Sitting.

When you watch a college game on the television, do you see the athletes getting off their buses and wonder what they do when they’re traveling?

Perhaps the best thing that happened to me the first four days in Anchorage, Alaska, was that I found myself standing in the street in my pajamas when it was -20 degrees, with a towel wrapped around my head. I was watching fireworks.

I am in Anchorage for the U.S. National Championships of nordic skiing. I had thought, Alaska! I’ve never been to Alaska! And it’s Nationals! This is going to be great!

Wrong.

It’s worse than freezing up here. The first training day was all right, cold but bearable. On the second day, the thermometer in the stadium read -13 Fahrenheit while we skied. While I survived without frostbite, it’s not the most enjoyable skiing I’ve ever done. Gliding is a joke when the snow is Styrofoam.

On the second day, the heaters in our hotel rooms began to fail. Mine, which I am sharing with Audrey Weber, is the only room for the entire women’s team that stays where we set it at 62 degrees. The rest of the girls are stuck in 50 degree rooms or colder. They come to visit us a lot.

Then came Saturday. The minimum legal temperature to hold a race is -4 degrees, and the forecasted high for the day was -7. We were supposed to be racing at 10 a.m., but the start was postponed until 11:30. Then at 11 it was postponed to 1:30. Then at 1 it was postponed to 2. Then at 1:30 it was postponed to Sunday.

Sunday was just like Saturday, except that the race was cancelled at noon instead of 1:30 and we never received bibs because the organizers never thought we’d actually race.

Needless to say, we’ve been doing a lot of sitting around. Sitting in our (cold) hotel rooms, sitting in the “chalet” at Kincaid Park wondering if we’ll ever get to race, sitting at dinner because there’s nothing else to do except go back to sitting in our rooms.

Why aren’t we doing our homework?

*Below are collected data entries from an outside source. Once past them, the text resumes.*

Computed values

We ran hybrid DFT (HSE06) on the (100) surface of BaPtGe3 (space group I4mm) (6.8 Å film) (remark: doubtful: it includes the strain energy of another functional's geometry) and found that its surface energy is 0.79 J/m².
We ran DFT-PBEsol on the (110) surface of Hf5Fe4Al (space group P4/mmm) (slab thickness = 8.8 Å) and found that its surface energy is 2.19 J/m².
We ran CHGNet 0.3.0 (machine-learned potential) on the (001) surface of AgFeO2 (space group C2/c) (slab thickness = 5.0 Å) and found that its surface energy is 0.36 J/m².
We ran PET-OMAD-S (machine-learned potential) on the (010) surface of Au6AgIn3 (space group P2_1/m) (slab thickness = 4.6 Å) and found that its surface energy is 0.81 J/m².
We ran rev-vdW-DF2 on the (100) surface of LaPdCuSn2 (space group P4/nmm) (slab thickness = 6.7 Å) (remark: doubtful: it includes the strain energy of another functional's geometry) and found that its surface energy is 1.11 J/m².
When the (010) surface of Mg2CdS2Se (space group Cmc21) (7.1 Å film) is calculated with DFT (LDA) (remark: doubtful: it includes the strain energy of another functional's geometry), the surface energy is 0.54 J/m².
We ran DFT-PBEsol on the (100) surface of BaAg2Zn2 (space group I4/mmm) (slab thickness = 4.7 Å) and found that its surface energy is 0.74 J/m².
When the (11-20) surface of MgBe2P2 (space group P-3m1) (slab thickness = 5.4 Å) is calculated with LAK (remark: doubtful: it includes the strain energy of another functional's geometry), the surface energy is 0.93 J/m².
When the (001) surface of Zr2InN (space group Cmcm) (slab thickness = 9.2 Å) is calculated with r²SCAN+SOC (remark: doubtful: it includes the strain energy of another functional's geometry), the surface energy is 1.29 J/m².
When the (101) surface of tetragonal Ag2CdI4 (space group I-42m) (slab thickness = 17.0 Å) is calculated with DFT (LDA) (remark: doubtful: it includes the strain energy of another functional's geometry), the surface energy is 0.16 J/m².
When the (100) surface of WSi2C3 (space group Imm2) (slab thickness = 4.6 Å) is calculated with optB88-vdW (remark: doubtful: it includes the strain energy of another functional's geometry), the surface energy is 2.09 J/m².
When the (010) surface of CsClF2 (space group Pnnm) (slab thickness = 7.6 Å) is calculated with r²SCAN+D3(BJ)-ATM, the surface energy is 0.14 J/m².
We ran hybrid DFT (HSE06) on the (100) surface of RbMgSb (space group P4/nmm) (slab thickness = 12.1 Å) and found that its surface energy is 0.42 J/m².
We ran r²SCAN+SOC on the (10-11) surface of RuIr2Si2 (space group P-3m1) (slab thickness = 11.4 Å) (remark: doubtful: it includes the strain energy of another functional's geometry) and found that its surface energy is 2.14 J/m².
When the (100) surface of IrRh3 (space group I4/mmm) (slab thickness = 5.7 Å) is calculated with hybrid DFT (HSE06) (remark: doubtful: it includes the strain energy of another functional's geometry), the surface energy is 2.84 J/m².
We ran DFT-PBEsol on the (11-20) surface of YZrHCl (space group R3m) (slab thickness = 7.0 Å) and found that its surface energy is 0.76 J/m².
When the (110) surface of α-ThCl4 (slab thickness = 9.1 Å) is calculated with DFT-PBEsol, the surface energy is 0.21 J/m².
We ran r²SCAN+SOC on the (100) surface of orthorhombic perovskite CaHfS3 (slab thickness = 3.5 Å) (remark: doubtful: it includes the strain energy of another functional's geometry) and found that its surface energy is 1.05 J/m².
We ran optB88-vdW on the (100) surface of Pt4Cu3Sn (space group I4/mmm) (slab thickness = 10.0 Å) (remark: doubtful: it includes the strain energy of another functional's geometry) and found that its surface energy is 1.67 J/m².
When the (11-20) surface of delafossite ScCuO2 (space group R-3m) (slab thickness = 8.0 Å) is calculated with DFT (r2SCAN), the surface energy is 1.23 J/m².
We ran DFT (r2SCAN) on the (100) surface of MnFe2Ni (space group I4/mmm) (5.2 Å film) (remark: doubtful: it includes the strain energy of another functional's geometry) and found that its surface energy is 2.01 J/m².
We ran hybrid DFT (HSE06) on the (110) surface of CaSn2S3 (space group I4/mmm) (8.6 Å film) (remark: doubtful: the reference from which the result counts may be unsound) and found that its surface energy is 0.29 J/m².
When the (10-10) surface of LaPdAg2In4 (space group R-3m) (6.7 Å film) is calculated with MACE-MPA-0 (machine-learned potential), the surface energy is 0.70 J/m².
When the (010) surface of InAlTe3 (space group Cc) (slab thickness = 19.3 Å) is calculated with hybrid DFT (HSE06), the surface energy is 0.30 J/m².
We ran DFT (LDA) on the (010) surface of TaAu5 (space group Amm2) (8.4 Å film) (remark: doubtful: it includes the strain energy of another functional's geometry) and found that its surface energy is 1.96 J/m².
When the (110) surface of In3Se4 (space group C2/m) (11.4 Å film) is calculated with SCAN+rVV10 (remark: doubtful: it includes the strain energy of another functional's geometry), the surface energy is 0.34 J/m².
We ran r²SCAN+SOC on the (100) surface of CaZnPtGe2 (space group I-4m2) (slab thickness = 4.2 Å) and found that its surface energy is 0.87 J/m².
When the (010) surface of CoAsS (space group Pmn21) (4.5 Å film) is calculated with DFT (r2SCAN), the surface energy is 1.90 J/m².
We ran DFT (r2SCAN) on the (110) surface of YRhPdZn (space group F-43m) (slab thickness = 9.1 Å) and found that its surface energy is 1.13 J/m².
When the (110) surface of NaCl-type RaO (slab thickness = 22.1 Å) is calculated with SCAN+rVV10 (remark: doubtful: it includes the strain energy of another functional's geometry), the surface energy is 0.82 J/m².
We ran DFT (LDA) on the (11-20) surface of Cu2Al3 (space group P-3m1) (slab thickness = 4.1 Å) (remark: doubtful: it includes the strain energy of another functional's geometry) and found that its surface energy is 1.41 J/m².
When the (010) surface of ordered Cd0.8Hg0.2Se0.2Te0.8 (space group Imm2) (slab thickness = 11.4 Å) is calculated with optB88-vdW (remark: doubtful: it includes the strain energy of another functional's geometry), the surface energy is 0.37 J/m².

The term started Monday and we don’t have any yet.

Why aren’t we sightseeing? We try. Audrey, Hannah Dreissigacker, Katie Bono and I went for a walk one day. After entering several shops simply because we were too cold to keep walking, we ended up at Alaska Native Arts, where we perused paintings and ceramics that we couldn’t afford. Some of my favorite pieces were clay tiles with impressions of leaves and feathers.

As for our coaches, Cami Thompson and Ruff Patterson, they’re in this strange loop too. I asked Ruff what they do all day, and he said, “We just brush skis over and over and over again, and then I get take pictures of the Sound, and then we brush skis over and over and over again. We talk to the other coaches about thermometers, and then we brush skis some more. You know.”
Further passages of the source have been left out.